Required action A - Decide whether each of these statements agrees with the text on z-scores, answering yes or no and quoting the words that settle it: (i) Converting a raw value to a z-score alters the shape of the distribution. (ii) A right-tail probability is obtained by subtracting the table value from 1. (iii) About 95.45% of values fall within three standard deviations of the mean.
Required action B - List every percentage written with a percent sign in the text on z-scores, in order of appearance.

Passage provided -
◆ ◆ ◆ ◆ ◆ ◆ ◆

The standard normal distribution is the probability distribution with mean 0 and standard deviation 1. When you convert a raw value to a z-score, you are effectively transforming the original distribution into the standard normal. This transformation preserves the shape of the distribution but re-centres it at zero and rescales it so that the spread equals one. The standard normal curve is symmetric around z = 0, and its total area under the curve equals 1. This area represents the total probability across all possible outcomes.
The z-score formula z = (x - mu) / sigma can be rearranged depending on what you need to find. To find the raw value from a z-score, use x = mu + z * sigma. To find what standard deviation would produce a given z-score, use sigma = (x - mu) / z. The inverse z-score (finding z from a cumulative probability) uses the inverse of the cumulative distribution function, sometimes called the quantile function or probit function. For instance, the inverse CDF of 0.975 gives z = 1.96, meaning 97.5% of values in a standard normal distribution fall below 1.96.
The 68-95-99.7 rule (also known as the empirical rule or three-sigma rule) summarises how data is spread in a normal distribution. Approximately 68.27% of all values fall within one standard deviation of the mean (z between -1 and +1). Approximately 95.45% fall within two standard deviations (z between -2 and +2). Approximately 99.73% fall within three standard deviations (z between -3 and +3). Values beyond three standard deviations are extremely rare and are often classified as outliers. In quality control, the Six Sigma methodology aims for processes where defects occur beyond six standard deviations, corresponding to just 3.4 defects per million opportunities.
A z-score table (also called a standard normal table or z-table) lists the cumulative probability P(Z < z) for a range of z-values, typically from -3.49 to +3.49 in increments of 0.01. To read the table, find the row matching the first two digits of your z-score (for example, 1.9 for z = 1.96) and the column matching the hundredths digit (0.06). The intersection gives the left-tail probability. For right-tail probabilities, subtract the table value from 1. Some tables present the area from the mean to z instead of the cumulative area, so always check which format your table uses. This calculator eliminates the need for printed tables by computing exact probabilities using the Abramowitz and Stegun rational polynomial approximation.
Z-scores are used extensively across many fields. In education, standardised test scores like the SAT, GRE, and IQ are reported using z-score transformations. A student scoring z = 1.5 on the SAT is 1.5 standard deviations above the national average. In healthcare, growth charts for children use z-scores to compare a child's height or weight against age-based norms. In finance, z-scores underpin Value at Risk (VaR) calculations, where a portfolio manager might ask: "What is the maximum loss at the 99% confidence level?" The answer uses the z-score for 0.99, which is 2.326. In manufacturing and quality control, z-scores drive Six Sigma programmes, where the goal is to reduce process variation until virtually all output falls within specification limits.

◆ ◆ ◆ ◆ ◆ ◆ ◆

Excerpted records -
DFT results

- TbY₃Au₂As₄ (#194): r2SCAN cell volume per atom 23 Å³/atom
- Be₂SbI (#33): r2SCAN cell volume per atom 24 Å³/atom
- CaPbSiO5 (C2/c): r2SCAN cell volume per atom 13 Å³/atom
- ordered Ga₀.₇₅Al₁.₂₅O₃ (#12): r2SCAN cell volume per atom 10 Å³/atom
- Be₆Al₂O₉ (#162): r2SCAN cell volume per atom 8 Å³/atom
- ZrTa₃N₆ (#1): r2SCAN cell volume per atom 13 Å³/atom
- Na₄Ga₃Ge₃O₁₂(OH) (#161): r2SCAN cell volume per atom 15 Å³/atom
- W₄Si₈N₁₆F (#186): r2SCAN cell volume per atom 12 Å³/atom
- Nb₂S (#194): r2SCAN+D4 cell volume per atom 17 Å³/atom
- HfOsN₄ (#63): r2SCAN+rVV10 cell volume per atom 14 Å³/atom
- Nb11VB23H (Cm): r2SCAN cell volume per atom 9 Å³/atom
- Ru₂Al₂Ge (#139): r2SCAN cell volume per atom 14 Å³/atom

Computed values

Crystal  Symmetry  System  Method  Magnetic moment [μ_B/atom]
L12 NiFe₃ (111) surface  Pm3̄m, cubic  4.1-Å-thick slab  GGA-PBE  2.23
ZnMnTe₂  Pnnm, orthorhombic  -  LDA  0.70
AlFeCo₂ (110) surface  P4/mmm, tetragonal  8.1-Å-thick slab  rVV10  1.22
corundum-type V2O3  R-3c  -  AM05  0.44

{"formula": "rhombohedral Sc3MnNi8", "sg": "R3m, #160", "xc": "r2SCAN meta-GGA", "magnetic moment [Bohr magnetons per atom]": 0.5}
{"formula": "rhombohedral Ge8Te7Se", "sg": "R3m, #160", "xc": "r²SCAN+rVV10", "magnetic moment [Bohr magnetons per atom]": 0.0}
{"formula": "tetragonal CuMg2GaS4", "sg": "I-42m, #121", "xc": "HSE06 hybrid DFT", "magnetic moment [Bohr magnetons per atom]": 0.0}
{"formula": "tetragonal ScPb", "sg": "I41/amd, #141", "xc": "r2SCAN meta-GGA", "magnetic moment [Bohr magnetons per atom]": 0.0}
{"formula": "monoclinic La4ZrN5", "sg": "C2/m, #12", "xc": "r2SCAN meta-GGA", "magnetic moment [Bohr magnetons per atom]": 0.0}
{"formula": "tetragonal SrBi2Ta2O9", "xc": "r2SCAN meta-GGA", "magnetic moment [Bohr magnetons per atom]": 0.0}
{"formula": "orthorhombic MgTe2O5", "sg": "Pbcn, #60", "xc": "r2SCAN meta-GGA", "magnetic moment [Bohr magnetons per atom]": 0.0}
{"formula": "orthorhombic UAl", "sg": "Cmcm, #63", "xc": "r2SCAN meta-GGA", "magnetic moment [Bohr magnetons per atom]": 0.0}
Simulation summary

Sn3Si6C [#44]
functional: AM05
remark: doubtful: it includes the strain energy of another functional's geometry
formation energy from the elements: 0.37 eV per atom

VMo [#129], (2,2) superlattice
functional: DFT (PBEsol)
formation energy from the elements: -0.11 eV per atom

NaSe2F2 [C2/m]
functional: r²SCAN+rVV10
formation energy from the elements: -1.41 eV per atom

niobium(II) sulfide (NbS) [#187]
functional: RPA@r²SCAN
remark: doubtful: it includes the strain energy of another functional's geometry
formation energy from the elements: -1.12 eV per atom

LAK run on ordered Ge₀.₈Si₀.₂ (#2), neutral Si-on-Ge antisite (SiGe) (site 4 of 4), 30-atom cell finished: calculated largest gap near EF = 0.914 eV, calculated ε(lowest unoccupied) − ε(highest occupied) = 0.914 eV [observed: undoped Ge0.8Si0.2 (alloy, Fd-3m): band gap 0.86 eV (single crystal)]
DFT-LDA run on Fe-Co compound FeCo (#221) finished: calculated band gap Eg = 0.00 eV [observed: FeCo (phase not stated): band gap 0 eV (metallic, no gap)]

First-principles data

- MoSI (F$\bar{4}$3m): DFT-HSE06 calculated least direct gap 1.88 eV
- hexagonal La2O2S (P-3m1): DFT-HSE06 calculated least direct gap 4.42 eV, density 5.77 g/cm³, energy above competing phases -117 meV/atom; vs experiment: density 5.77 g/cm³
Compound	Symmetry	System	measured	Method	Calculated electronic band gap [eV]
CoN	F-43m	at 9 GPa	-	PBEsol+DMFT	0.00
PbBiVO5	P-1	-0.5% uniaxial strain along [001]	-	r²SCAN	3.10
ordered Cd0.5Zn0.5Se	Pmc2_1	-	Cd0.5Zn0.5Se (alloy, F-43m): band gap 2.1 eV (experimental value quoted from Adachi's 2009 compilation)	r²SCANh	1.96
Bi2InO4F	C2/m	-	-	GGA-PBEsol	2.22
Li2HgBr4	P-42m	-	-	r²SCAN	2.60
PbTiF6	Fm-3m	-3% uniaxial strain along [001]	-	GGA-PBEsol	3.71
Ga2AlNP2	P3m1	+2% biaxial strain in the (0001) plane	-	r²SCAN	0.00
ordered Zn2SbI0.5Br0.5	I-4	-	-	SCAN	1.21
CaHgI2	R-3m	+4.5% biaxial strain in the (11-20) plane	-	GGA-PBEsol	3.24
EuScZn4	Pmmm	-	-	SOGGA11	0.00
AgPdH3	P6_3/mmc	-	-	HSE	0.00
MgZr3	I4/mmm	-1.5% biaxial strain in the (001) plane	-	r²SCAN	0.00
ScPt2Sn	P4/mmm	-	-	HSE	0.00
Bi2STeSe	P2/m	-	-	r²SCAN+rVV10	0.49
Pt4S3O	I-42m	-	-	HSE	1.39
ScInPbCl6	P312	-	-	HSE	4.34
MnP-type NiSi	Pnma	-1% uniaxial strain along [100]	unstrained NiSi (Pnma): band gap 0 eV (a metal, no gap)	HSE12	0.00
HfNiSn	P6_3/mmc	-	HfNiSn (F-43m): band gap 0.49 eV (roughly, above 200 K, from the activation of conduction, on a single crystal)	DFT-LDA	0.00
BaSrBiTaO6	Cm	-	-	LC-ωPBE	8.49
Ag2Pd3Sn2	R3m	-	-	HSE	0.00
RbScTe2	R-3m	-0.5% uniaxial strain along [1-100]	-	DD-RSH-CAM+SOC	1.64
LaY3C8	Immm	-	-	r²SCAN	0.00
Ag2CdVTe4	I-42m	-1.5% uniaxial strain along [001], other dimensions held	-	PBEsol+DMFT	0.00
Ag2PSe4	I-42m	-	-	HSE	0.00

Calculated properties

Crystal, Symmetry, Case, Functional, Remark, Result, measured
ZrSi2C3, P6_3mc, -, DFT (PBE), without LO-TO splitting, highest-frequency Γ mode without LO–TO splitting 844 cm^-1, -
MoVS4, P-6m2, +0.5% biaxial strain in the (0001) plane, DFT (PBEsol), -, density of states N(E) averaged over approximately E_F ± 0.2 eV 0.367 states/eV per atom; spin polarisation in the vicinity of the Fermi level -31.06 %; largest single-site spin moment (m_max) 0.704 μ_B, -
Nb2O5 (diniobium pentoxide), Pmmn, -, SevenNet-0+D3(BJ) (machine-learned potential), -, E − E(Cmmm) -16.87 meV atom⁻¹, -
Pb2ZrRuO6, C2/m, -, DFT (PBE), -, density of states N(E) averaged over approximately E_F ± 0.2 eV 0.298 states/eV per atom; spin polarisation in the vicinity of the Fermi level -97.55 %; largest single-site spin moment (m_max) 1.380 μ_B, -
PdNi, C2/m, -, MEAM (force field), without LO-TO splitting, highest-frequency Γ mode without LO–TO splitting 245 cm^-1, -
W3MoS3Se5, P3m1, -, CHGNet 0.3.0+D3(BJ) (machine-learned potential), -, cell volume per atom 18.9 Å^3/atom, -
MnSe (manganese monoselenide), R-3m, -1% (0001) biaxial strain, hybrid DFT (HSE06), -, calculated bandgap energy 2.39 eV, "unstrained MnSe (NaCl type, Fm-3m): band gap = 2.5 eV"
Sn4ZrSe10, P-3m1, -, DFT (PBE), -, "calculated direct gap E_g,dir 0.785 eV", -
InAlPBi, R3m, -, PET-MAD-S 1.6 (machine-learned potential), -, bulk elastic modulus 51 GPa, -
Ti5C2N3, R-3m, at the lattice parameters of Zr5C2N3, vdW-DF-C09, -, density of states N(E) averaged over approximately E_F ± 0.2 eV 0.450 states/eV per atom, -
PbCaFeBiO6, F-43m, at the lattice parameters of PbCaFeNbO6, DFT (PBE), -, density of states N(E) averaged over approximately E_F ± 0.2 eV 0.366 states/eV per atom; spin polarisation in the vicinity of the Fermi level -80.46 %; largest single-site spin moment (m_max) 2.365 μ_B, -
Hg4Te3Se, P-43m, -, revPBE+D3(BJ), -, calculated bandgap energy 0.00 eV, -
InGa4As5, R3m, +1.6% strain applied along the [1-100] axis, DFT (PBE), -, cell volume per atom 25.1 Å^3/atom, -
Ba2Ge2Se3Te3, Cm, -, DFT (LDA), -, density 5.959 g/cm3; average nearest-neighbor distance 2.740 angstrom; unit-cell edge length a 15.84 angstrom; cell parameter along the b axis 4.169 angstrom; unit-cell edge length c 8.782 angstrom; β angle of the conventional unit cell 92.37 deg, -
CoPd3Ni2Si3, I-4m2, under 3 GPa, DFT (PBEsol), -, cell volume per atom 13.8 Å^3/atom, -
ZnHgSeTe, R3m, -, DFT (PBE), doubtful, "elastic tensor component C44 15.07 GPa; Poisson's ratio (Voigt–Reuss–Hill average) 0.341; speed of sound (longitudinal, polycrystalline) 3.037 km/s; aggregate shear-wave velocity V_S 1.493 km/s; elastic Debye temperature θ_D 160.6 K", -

◆ ◆ ◆ ◆ ◆ ◆ ◆

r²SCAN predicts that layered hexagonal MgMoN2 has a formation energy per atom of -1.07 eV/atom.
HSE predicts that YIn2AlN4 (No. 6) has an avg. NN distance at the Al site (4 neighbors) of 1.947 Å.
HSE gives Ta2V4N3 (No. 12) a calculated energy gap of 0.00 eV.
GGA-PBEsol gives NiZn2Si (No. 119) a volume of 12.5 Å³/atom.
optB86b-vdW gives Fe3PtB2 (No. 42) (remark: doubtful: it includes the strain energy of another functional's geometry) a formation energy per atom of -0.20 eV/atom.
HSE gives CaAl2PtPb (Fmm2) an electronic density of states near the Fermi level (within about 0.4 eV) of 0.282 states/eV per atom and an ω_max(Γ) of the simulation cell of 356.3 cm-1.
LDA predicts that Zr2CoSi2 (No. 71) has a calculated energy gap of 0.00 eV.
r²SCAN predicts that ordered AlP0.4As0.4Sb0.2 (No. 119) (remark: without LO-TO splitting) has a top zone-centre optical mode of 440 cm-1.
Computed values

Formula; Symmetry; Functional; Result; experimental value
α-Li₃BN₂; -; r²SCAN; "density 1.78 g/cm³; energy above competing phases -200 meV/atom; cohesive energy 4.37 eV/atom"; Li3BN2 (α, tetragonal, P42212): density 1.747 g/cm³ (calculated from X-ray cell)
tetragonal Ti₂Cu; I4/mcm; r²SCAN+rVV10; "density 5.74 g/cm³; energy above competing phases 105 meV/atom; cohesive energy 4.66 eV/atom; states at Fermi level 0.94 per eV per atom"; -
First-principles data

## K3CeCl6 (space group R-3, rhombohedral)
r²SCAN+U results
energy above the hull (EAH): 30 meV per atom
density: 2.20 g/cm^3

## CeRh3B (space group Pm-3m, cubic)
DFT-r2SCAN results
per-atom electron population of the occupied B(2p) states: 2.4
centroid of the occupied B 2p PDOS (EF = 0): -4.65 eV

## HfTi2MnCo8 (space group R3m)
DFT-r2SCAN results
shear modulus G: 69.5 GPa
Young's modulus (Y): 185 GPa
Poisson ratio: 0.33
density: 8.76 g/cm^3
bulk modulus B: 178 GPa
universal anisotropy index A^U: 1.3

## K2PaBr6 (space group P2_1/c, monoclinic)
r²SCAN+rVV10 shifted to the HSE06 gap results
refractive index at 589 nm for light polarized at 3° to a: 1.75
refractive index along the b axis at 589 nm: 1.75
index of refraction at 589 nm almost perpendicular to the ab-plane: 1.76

◆ ◆ ◆ ◆ ◆ ◆ ◆

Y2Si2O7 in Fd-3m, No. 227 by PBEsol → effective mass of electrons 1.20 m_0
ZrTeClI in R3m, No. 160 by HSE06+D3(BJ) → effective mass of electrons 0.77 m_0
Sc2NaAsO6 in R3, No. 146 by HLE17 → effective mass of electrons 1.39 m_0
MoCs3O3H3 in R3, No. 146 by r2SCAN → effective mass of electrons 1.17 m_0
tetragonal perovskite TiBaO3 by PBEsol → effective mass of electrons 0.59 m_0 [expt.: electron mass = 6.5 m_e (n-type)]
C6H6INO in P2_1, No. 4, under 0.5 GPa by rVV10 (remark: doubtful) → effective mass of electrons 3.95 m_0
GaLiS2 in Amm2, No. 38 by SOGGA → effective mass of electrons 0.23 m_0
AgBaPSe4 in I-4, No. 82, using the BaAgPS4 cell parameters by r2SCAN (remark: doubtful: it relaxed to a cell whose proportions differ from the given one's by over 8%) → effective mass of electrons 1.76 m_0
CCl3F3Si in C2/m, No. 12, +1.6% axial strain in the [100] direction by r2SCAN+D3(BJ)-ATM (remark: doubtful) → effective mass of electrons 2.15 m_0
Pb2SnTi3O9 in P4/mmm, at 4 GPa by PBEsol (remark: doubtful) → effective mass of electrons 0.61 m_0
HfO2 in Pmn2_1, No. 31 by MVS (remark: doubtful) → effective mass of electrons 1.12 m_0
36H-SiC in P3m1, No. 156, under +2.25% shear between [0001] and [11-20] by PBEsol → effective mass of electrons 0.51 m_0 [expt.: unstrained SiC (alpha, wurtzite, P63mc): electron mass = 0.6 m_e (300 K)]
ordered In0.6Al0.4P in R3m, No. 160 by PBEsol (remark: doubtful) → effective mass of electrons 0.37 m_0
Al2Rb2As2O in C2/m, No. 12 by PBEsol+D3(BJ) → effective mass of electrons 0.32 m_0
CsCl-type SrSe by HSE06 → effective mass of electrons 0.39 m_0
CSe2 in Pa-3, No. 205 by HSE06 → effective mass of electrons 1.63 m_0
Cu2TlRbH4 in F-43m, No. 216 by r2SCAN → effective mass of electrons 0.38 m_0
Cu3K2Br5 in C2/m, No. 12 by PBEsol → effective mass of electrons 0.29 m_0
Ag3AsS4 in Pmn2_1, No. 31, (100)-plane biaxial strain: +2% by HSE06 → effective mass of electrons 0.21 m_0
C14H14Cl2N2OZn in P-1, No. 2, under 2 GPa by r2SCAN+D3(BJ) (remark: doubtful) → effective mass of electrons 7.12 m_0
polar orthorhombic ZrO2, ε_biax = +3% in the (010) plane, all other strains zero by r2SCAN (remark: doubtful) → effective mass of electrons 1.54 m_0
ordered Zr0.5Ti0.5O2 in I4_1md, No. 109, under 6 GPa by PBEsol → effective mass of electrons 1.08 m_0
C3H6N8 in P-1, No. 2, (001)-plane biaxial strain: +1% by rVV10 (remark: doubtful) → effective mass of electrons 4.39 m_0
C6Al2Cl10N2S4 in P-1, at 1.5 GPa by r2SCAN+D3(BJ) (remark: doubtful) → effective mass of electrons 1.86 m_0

◆ ◆ ◆ ◆ ◆ ◆ ◆

Response A -
(i) No: "This transformation preserves the shape of the distribution".
(ii) Yes: "For right-tail probabilities, subtract the table value from 1."
(iii) No: "Approximately 99.73% fall within three standard deviations".

Response B -
- 97.5%
- 68.27%
- 95.45%
- 99.73%
- 99%